**Supplied passage:**
"""

Official Fergal O'Brien Website
My First Visit To The Crucible
In order to qualify for the Crucible for the
first time in 1994
I had to win five best of nineteen matches in Blackpool in January of that year.
Even before I traveled to Blackpool I felt very good having spent some time in Ilford, Essex
and even had a practice session against Steve Davis in the famous Matchroom Club in Romford.
Though he beat me 9 - 3 that day I learned a lot and went to the qualifiers with a great attitude.
I beat Anthony Bolsover 10 - 2,
Peter Daubney 10 - 4,
Tony Chappell 10 - 5,
Mark O'Sullivan 10 - 9 (on the pink)
and in the final qualifier Mick Price 10 - 4.
Having played all those matches I was really sharp and against Mick,
who was seeded and therefore coming in cold,
I felt very confident, which helped, given the significance of the match.
To play at the Crucible is the dream of any
snooker player and I was delighted that day in January
but a good day got even better when it was announced that I had received a wild card for the
Benson & Hedges Irish Masters in March.
Now I was not only going to play at the home of snooker
but I was also going to play in front of my home crowd.
In the Irish Masters I beat Willie Thorne
5 - 1 and then,
in probably the best performance of my career,
I beat the then World No. 1 and World Champion, Stephen Hendry, 5 - 2 .
I had back-to-back centuries including a 141
(then the highest break in the Tournaments history)
to lead 4 - 0 and despite Stephen equaling my 141 break,
I had a 60 clearance to the blue to win 5 - 2.
I can still remember, vividly, the great feeling I had that day.
To put in such a great performance in front of my family and friends was pure magic.
In the semi-final I lost 6 - 4 to Alan McManus.
I didn't play badly but Alan's experience and tactical play made the difference in the end.
I went to the Crucible in high spirits after
reaching the semi-finals of the Irish Masters
and it was Alan McManus I had to face on my debut in the Crucible.
I arrived two days before my match to try and soak up the atmosphere.

"""

**What you will do:**
According to the account of a first visit to the Crucible, who won the semi-final of the Irish Masters against the narrator, and by what score?

**Source material:**
"""

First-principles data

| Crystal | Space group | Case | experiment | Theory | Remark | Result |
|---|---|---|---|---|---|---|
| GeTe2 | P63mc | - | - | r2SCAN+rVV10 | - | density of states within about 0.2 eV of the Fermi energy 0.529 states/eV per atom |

"""

**Solution for this problem:**
Alan McManus, 6 - 4.